I have a function that do some get_or_create on model X giving as parameters the field Y and Z. The same function is running on different threads, so it can happen that more get_or_create on model X and fields Y/Z are called at the same time. It can also happen that the values of Y/Z are the same in the different threads and here it comes the problem: it happens that get_or_create says it returned more than one row for X-Y/Z.
Now Y/Z are not unique in my model and I do not have an overloading of the save function, but I think I can have the same problem if Y/Z were unique too.
Looking at the DB I have more than one row with same values...how comes this? Here the get_or_create...
def get_or_create(self, **kwargs): """ Looks up an object with the given kwargs, creating one if necessary. Returns a tuple of (object, created), where created is a boolean specifying whether an object was created. """ assert len(kwargs), 'get_or_create() must be passed at least one keyword argument' defaults = kwargs.pop('defaults', {}) try: return self.get(**kwargs), False except self.model.DoesNotExist: params = dict([(k, v) for k, v in kwargs.items() if '__' not in k]) params.update(defaults) obj = self.model(**params) obj.save() return obj, True
Well...looking at the function I can say it happens in this way (and I did by debug too) :
time 1 : T1 (thread 1) call get_or_create and does the self.get and it goes in exception for DoesNotExists time 2 : T2 do the same and goes in exception too for the same reason time 3 : T1 goes on with the exception and creates the object and gives it back time 4 : T2 the same (creating another one!) time 5 : any T (T1 or T2 or T3) who calls get_or_create again with same X-Y/Z...the self.get gets crazy.
If the Y/Z were unique I just think the whole thing would fail at time 4...a little bit different, but still a problem.

» **What you will do**
List every numbered time in the post on concurrent get_or_create calls, from "time 1" onward, and state what happens at each one.

» **Records**

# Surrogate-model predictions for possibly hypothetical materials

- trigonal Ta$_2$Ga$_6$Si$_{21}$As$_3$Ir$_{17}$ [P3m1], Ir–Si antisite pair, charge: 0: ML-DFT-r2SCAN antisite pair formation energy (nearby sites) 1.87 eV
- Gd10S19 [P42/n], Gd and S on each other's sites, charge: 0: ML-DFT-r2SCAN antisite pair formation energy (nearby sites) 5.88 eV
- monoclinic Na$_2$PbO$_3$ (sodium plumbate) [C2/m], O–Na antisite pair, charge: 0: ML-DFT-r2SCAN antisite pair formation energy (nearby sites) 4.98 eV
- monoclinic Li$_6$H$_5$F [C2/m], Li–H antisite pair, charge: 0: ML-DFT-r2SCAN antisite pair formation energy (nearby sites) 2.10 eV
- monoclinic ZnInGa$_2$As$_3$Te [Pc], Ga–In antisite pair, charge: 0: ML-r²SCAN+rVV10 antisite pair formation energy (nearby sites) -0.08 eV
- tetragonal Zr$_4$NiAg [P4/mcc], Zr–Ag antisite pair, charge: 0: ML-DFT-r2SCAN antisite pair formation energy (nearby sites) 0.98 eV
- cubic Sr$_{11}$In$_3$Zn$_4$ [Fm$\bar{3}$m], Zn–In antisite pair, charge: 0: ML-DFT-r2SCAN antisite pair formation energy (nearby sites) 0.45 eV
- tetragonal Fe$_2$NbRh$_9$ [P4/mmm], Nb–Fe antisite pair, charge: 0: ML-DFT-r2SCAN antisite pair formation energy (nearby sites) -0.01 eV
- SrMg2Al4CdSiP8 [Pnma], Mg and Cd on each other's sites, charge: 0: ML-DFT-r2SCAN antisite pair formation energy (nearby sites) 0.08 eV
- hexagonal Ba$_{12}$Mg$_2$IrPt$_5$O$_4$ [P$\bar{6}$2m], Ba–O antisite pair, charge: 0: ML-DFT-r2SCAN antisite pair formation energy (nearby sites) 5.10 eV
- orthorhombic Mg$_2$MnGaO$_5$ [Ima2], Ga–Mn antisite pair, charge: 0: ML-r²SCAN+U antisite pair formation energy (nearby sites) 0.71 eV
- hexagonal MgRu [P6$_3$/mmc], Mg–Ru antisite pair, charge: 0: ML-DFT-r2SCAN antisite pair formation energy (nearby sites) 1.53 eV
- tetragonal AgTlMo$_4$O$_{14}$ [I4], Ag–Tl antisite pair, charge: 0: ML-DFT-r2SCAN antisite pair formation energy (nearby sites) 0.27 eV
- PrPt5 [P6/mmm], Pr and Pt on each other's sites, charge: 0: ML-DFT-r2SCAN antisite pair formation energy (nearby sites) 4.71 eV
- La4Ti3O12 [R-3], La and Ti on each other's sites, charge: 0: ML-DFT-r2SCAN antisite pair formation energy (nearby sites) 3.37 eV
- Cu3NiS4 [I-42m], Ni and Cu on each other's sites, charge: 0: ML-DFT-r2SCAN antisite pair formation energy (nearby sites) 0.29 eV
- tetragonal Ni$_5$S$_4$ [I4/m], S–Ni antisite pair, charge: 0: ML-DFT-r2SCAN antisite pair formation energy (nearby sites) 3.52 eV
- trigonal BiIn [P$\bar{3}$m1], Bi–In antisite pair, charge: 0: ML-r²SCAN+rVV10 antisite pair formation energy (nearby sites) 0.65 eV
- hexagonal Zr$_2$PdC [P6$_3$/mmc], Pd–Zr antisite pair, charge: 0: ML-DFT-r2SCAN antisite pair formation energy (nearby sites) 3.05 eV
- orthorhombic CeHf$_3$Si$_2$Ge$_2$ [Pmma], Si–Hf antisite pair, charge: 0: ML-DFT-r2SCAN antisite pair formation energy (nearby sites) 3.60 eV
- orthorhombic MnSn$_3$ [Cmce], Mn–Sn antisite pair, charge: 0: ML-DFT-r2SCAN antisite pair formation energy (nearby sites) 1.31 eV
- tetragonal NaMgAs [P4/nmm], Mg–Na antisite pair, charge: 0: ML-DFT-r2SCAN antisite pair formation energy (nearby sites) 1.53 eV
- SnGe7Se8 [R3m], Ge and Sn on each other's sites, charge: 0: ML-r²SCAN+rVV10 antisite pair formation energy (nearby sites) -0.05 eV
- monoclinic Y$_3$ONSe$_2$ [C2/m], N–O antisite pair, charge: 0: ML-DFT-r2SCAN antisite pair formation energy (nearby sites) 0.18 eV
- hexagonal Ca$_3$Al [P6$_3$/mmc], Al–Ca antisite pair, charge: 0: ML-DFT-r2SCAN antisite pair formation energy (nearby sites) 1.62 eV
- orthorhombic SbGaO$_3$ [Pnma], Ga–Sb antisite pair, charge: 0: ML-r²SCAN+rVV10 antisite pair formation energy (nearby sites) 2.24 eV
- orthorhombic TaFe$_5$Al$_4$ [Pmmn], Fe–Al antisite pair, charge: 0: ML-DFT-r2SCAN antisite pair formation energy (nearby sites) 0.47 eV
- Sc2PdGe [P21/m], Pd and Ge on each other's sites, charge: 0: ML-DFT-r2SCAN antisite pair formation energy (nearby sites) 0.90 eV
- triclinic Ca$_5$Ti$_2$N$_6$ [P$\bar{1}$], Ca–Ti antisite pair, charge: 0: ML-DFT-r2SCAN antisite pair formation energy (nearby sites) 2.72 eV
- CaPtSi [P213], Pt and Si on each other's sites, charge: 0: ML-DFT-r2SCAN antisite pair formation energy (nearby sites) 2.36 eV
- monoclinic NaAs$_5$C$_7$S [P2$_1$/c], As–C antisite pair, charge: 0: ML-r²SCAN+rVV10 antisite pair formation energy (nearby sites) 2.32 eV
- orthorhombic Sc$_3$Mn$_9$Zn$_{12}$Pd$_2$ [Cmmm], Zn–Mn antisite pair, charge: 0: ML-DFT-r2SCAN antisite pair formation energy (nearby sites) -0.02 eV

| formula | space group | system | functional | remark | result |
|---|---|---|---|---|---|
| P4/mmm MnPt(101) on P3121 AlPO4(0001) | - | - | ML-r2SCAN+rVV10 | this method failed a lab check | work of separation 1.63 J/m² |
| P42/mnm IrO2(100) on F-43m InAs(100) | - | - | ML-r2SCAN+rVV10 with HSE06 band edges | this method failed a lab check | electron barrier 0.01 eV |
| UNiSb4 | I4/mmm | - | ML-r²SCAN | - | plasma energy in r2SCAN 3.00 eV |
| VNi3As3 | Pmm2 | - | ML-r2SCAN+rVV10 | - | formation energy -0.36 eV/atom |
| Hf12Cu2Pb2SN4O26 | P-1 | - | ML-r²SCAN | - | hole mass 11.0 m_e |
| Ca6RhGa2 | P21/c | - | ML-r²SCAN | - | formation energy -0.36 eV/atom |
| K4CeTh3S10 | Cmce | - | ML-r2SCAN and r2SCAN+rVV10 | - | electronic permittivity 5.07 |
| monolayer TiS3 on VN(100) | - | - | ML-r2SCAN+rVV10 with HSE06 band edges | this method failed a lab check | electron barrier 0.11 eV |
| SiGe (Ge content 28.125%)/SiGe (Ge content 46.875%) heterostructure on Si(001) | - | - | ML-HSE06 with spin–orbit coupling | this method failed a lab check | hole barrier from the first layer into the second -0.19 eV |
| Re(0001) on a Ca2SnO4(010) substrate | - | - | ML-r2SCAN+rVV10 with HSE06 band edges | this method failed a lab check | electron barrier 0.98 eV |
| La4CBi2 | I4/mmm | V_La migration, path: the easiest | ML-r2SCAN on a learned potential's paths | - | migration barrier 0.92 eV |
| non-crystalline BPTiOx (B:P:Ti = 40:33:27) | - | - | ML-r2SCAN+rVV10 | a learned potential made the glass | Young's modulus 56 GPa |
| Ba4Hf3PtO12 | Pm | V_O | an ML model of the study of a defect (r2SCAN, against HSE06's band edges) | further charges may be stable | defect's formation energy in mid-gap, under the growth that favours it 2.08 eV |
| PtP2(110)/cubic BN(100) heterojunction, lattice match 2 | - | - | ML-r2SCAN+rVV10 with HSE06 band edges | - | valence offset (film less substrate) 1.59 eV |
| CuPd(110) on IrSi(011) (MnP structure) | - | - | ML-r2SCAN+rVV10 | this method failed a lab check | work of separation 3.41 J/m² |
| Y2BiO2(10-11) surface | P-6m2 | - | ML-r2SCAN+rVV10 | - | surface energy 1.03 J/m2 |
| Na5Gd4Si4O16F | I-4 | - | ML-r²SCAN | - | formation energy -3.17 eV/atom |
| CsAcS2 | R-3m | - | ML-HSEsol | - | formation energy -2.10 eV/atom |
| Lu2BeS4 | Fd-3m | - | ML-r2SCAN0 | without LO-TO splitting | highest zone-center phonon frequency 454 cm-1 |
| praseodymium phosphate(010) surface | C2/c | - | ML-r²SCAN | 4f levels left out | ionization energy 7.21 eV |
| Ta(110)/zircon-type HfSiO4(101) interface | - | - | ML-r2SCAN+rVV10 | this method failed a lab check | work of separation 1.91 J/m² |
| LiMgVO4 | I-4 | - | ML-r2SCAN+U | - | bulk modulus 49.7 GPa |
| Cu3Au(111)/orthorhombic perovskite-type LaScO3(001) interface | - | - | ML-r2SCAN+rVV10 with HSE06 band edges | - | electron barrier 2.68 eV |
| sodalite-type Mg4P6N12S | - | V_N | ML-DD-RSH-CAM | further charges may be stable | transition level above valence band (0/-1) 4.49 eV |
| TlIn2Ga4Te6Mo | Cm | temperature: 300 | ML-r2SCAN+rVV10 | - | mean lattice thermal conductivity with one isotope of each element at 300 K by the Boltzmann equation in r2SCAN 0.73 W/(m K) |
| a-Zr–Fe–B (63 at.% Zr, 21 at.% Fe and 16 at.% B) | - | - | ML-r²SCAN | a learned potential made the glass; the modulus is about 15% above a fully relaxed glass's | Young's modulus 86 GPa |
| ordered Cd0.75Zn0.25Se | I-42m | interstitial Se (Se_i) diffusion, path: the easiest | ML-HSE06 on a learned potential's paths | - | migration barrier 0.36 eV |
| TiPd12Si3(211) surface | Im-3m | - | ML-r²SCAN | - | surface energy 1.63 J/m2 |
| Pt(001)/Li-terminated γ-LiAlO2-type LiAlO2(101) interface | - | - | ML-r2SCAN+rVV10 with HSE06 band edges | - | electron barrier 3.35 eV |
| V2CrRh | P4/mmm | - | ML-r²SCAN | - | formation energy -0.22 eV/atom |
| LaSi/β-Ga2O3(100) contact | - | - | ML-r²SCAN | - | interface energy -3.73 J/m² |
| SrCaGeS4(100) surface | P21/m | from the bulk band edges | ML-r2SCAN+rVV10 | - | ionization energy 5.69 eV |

» **Written answer**
- time 1: T1 (thread 1) calls get_or_create, does the self.get and goes into the exception for DoesNotExists.
- time 2: T2 does the same and also goes into the exception, for the same reason.
- time 3: T1 goes on with the exception, creates the object and gives it back.
- time 4: T2 does the same, creating another object.
- time 5: Any T (T1, T2 or T3) calls get_or_create again with the same X-Y/Z, and the self.get "gets crazy".